Since starting operations in Taing’s apartment in 2015, Bokksu’s team of 11 have now shipped over a million snack boxes to foodies in 75 countries. They’ve introduced customers to sweet and savory delicacies from all over Japan.
Among their biggest hits are variants of langue de chat, a French butter cookie that the Japanese are particularly enamored with. And last April, Bokksu wowed customers with a techy chocolate-infused strawberry. The Nagano-based chocolatier Qua invented a process that sucks all the water from organic strawberries and then re-hydrates them with white chocolate. “People would go crazy when they ate that snack,” laughs Taing. Indeed, one online reviewer declared, “this is probably the best thing I’ve ever tasted.”
Bokksu’s global expansion was bolstered by streamlining its supply chain. Instead of importing snacks to New York to be boxed, the company is now fulfilling orders in Osaka and shipping directly to customers worldwide. “Our global customer base has skyrocketed,” Taing tells Quartz. Bokksu’s free shipping offer has significantly grown its international following, with 40% of orders coming from outside the US.
To distinguish it from other Japanese snack and candy subscription box services—there are several—Taing prides himself on offering “authentic” treats, often sourcing from snack makers who have never exported their wares outside the country. Taing believes that there’s a big white space for a service like Bokksu. “Wacky snacks are easy to sell, because there’s shock value…We’re always trying to figure out innovative ways to get people hooked into our authentic stuff.”
Taing and his curatorial team operate like the hero of the Netflix serial Kantaro: The Sweet Tooth Salaryman, scouring the country’s off-the-beaten-path food markets, blogs, even airport duty free shops to find the best snacks.
The northernmost island of Hokkaido in particular, is an epicenter for artisanal delicacies, Taing says. Last September, Bokksu collected the region’s greatest hits in a “Memories of Hokkaido” themed box co-curated by the Michelin-starred chef Chikara Sono, who was born in the region’s capital city, Sapporo.
Taing recognizes that there’s a limit to how far people will go beyond their usual palate. “In the very beginning, I was going too hardcore authentic,” he says. One of Bokksu’s early shipments included yōkan, a centuries-old red bean paste dessert meant to be sliced thinly and taken with green tea. Ignoring directions, many customers bit into the dense, intensely flavored block like a Snickers bar. Since then Bokksu shipments have minimized the pure red bean variants, or at least annotated them.

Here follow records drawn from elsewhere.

DFT results

harmonic transition-state theory on optB88-vdW//rev-vdW-DF2 predicts that the reaction Ta(CH3)3Cl* + AlH(CH3)2Cl* → Ta(CH3)4Cl* + AlH(CH3)Cl* on the Al-terminated Al3Ta(110) surface (remark: the same calculation in rev-vdW-DF2 missed its lab check on barriers; close to its periodic image, so may depend on the cell's size) has a log10 k_fwd (s⁻¹ per site, unit coverages) at 200 °C of -10.0, a log10 k_fwd (s⁻¹ per site, unit coverages) at 300 °C of -6.3, a log10 k_fwd (s⁻¹ per site, unit coverages) at 400 °C of -3.7 and a common logarithm of the rate constant of the back reaction in s⁻¹ per site, at 300 °C and unit coverages of 1.9.
harmonic transition-state theory on r2SCAN+rVV10//rev-vdW-DF2 predicts that the decomposition of surface-bound CH3CH2OH to surface-bound CH3CHOH and hydrogen adatom on Ru(0001) (remark: the same calculation in rev-vdW-DF2 missed its lab check on barriers) has a log10(k_f/s⁻¹) at 200 °C of 6.9, a log10(k_f/s⁻¹) at 300 °C of 7.9, a log10(k_f/s⁻¹) at 400 °C of 8.5, a common logarithm of the rate constant of the back reaction in s⁻¹ per site, at 300 °C and unit coverages of 5.0 and a log10 of the reactive sticking coefficient at 300 °C of -0.3.
harmonic transition-state theory on rev-vdW-DF2 predicts that the decomposition of surface-bound HCOOH to surface-bound HCOO and hydrogen adatom on Ir(111) (remark: this method missed its lab check on barriers) has a log10(k_f/s⁻¹) at 200 °C of 10.0, a log10(k_f/s⁻¹) at 300 °C of 10.5, a log10(k_f/s⁻¹) at 400 °C of 10.9, a common logarithm of the rate constant of the back reaction in s⁻¹ per site, at 300 °C and unit coverages of 5.1 and a log10 of the reactive sticking coefficient at 300 °C of -0.3.
harmonic transition-state theory on optB88-vdW//rev-vdW-DF2 gives scission of surface-bound Al(CH3)3 into surface-bound Al(CH3)2 and CH3 on Mo(111) (remark: the same calculation in rev-vdW-DF2 missed its lab check on barriers) a log10(k_f/s⁻¹) at 200 °C of 8.0, a log10(k_f/s⁻¹) at 300 °C of 8.8, a log10(k_f/s⁻¹) at 400 °C of 9.4, a common logarithm of the rate constant of the back reaction in s⁻¹ per site, at 300 °C and unit coverages of 8.7 and a log10 of the reactive sticking coefficient at 300 °C of 0.0.
harmonic transition-state theory on optB88-vdW//rev-vdW-DF2 predicts that the surface reaction NH_ads + O_ads → OH_ads + N_ads on Rh(211) (remark: the same calculation in rev-vdW-DF2 missed its lab check on barriers) has a log10 k_fwd (s⁻¹ per site, unit coverages) at 200 °C of 7.4, a log10 k_fwd (s⁻¹ per site, unit coverages) at 300 °C of 8.3, a log10 k_fwd (s⁻¹ per site, unit coverages) at 400 °C of 9.0 and a common logarithm of the rate constant of the back reaction in s⁻¹ per site, at 300 °C and unit coverages of 6.1.
harmonic transition-state theory on r2SCAN+rVV10//rev-vdW-DF2 predicts that the reaction CNH* → NH* + C* on Ni/Si-terminated NiSi(010) (axes b < a < c) (remark: the same calculation in rev-vdW-DF2 missed its lab check on barriers) has a log10(k_f/s⁻¹) at 200 °C of 1.4, a log10(k_f/s⁻¹) at 300 °C of 3.5, a log10(k_f/s⁻¹) at 400 °C of 4.9 and a common logarithm of the rate constant of the back reaction in s⁻¹ per site, at 300 °C and unit coverages of -4.8.
harmonic transition-state theory on r2SCAN+rVV10//rev-vdW-DF2 gives the dissociation of adsorbed Al(N(CH3)2)2F into adsorbed Al(N(CH3)2)F and N(CH3)2 on Al/Ir-terminated IrAl(110) (remark: the same calculation in rev-vdW-DF2 missed its lab check on barriers) a log10(k_f/s⁻¹) at 200 °C of 4.7, a log10(k_f/s⁻¹) at 300 °C of 6.2, a log10(k_f/s⁻¹) at 400 °C of 7.3, a common logarithm of the rate constant of the back reaction in s⁻¹ per site, at 300 °C and unit coverages of 6.1 and a log10 of the reactive sticking coefficient at 300 °C of 0.0.
harmonic transition-state theory on RPBE//rev-vdW-DF2 predicts that the reaction WO2Cl2* + Al* → WO2Cl* + AlCl* on the W(110) surface (remark: a pose with a barely broken bond is lower; the barrier may be too low, as DFT didn't follow the whole path) has a log10 k_fwd (s⁻¹ per site, unit coverages) at 200 °C of 11.7, a log10 k_fwd (s⁻¹ per site, unit coverages) at 300 °C of 11.9 and a log10 k_fwd (s⁻¹ per site, unit coverages) at 400 °C of 12.1.
harmonic transition-state theory on rev-vdW-DF2 predicts that splitting of chemisorbed CHNH2 into adsorbed CNH2 and a hydrogen adatom on Si-terminated TaSi2(10-12) (remark: this method missed its lab check on barriers; the surface itself rearranges) has a log10(k_f/s⁻¹) at 200 °C of 5.2, a log10(k_f/s⁻¹) at 300 °C of 6.6, a log10(k_f/s⁻¹) at 400 °C of 7.6 and a common logarithm of the rate constant of the back reaction in s⁻¹ per site, at 300 °C and unit coverages of 5.4.
harmonic transition-state theory on RPBE//rev-vdW-DF2 predicts that hydrogen transfer from adsorbed NH2NH to the N-terminated ε-TaN(10-11) surface to form adsorbed NHNH has a log10(k_f/s⁻¹) at 200 °C of 8.5, a log10(k_f/s⁻¹) at 300 °C of 9.3, a log10(k_f/s⁻¹) at 400 °C of 9.8 and a common logarithm of the rate constant of the back reaction in s⁻¹ per site, at 300 °C and unit coverages of -4.8.
harmonic transition-state theory on optB88-vdW//rev-vdW-DF2 gives SiH2F2* ⟶ SiHF2* + H* at the Ni-terminated (100) facet of δ-phase Ni2Si (lattice constants b < a < c) (remark: the same calculation in rev-vdW-DF2 missed its lab check on barriers; it probably has a faster way to split) a log10(k_f/s⁻¹) at 200 °C of 12.2, a log10(k_f/s⁻¹) at 300 °C of 12.4, a log10(k_f/s⁻¹) at 400 °C of 12.5, a common logarithm of the rate constant of the back reaction in s⁻¹ per site, at 300 °C and unit coverages of 12.5 and a log10 of the reactive sticking coefficient at 300 °C of 0.0.
harmonic transition-state theory on rev-vdW-DF2 gives the bond-breaking step that turns adsorbed AlH2(CH3) into adsorbed AlH(CH3) plus hydrogen adatom on Al/Sc-terminated Al3Sc(111) (remark: this method missed its lab check on barriers) a log10(k_f/s⁻¹) at 200 °C of 13.0, a log10(k_f/s⁻¹) at 300 °C of 13.0, a log10(k_f/s⁻¹) at 400 °C of 13.0, a common logarithm of the rate constant of the back reaction in s⁻¹ per site, at 300 °C and unit coverages of 10.1 and a log10 of the reactive sticking coefficient at 300 °C of 0.0.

Each Bokksu shipment comes with an unboxing video and a “tasting guide” brochure which notes special ingredients, allergens, and the maker of each product. It also includes cautionary text to prepare customers for unfamiliar flavors, and instructions on how to eat an unusual delicacy.
Taing describes meeting Japan’s traditional snack makers as “life-changing,” and says he hopes to eventually publish a magazine about Japan’s snack culture. Bokksu’s grand aspiration is to teach its foodie customers about the country’s lesser-known culinary geniuses, Taing says, as well as “bridging [the] gap between the rest of the world and traditional Japan.” That’s why he tries avoid Japanese stereotypes and clichés: The bold orange packaging, for example, is a deliberate departure from the deep red that many Japan-centric businesses use in their branding.
Many of the snacks in a Bokksu box are acquired tastes, to be sure—but that’s part of the joy, teaching customers how to embrace unfamiliar tastes. Artisan snack makers have sometimes asked Taing how they should tweak their recipes to please foreigners. “What I told them is that you don’t have to change anything,” he says. “People’s tastes around the world are opening up. I don’t think they have to change to accommodate a Western palate. It’s really good to see that validated, time and time again.”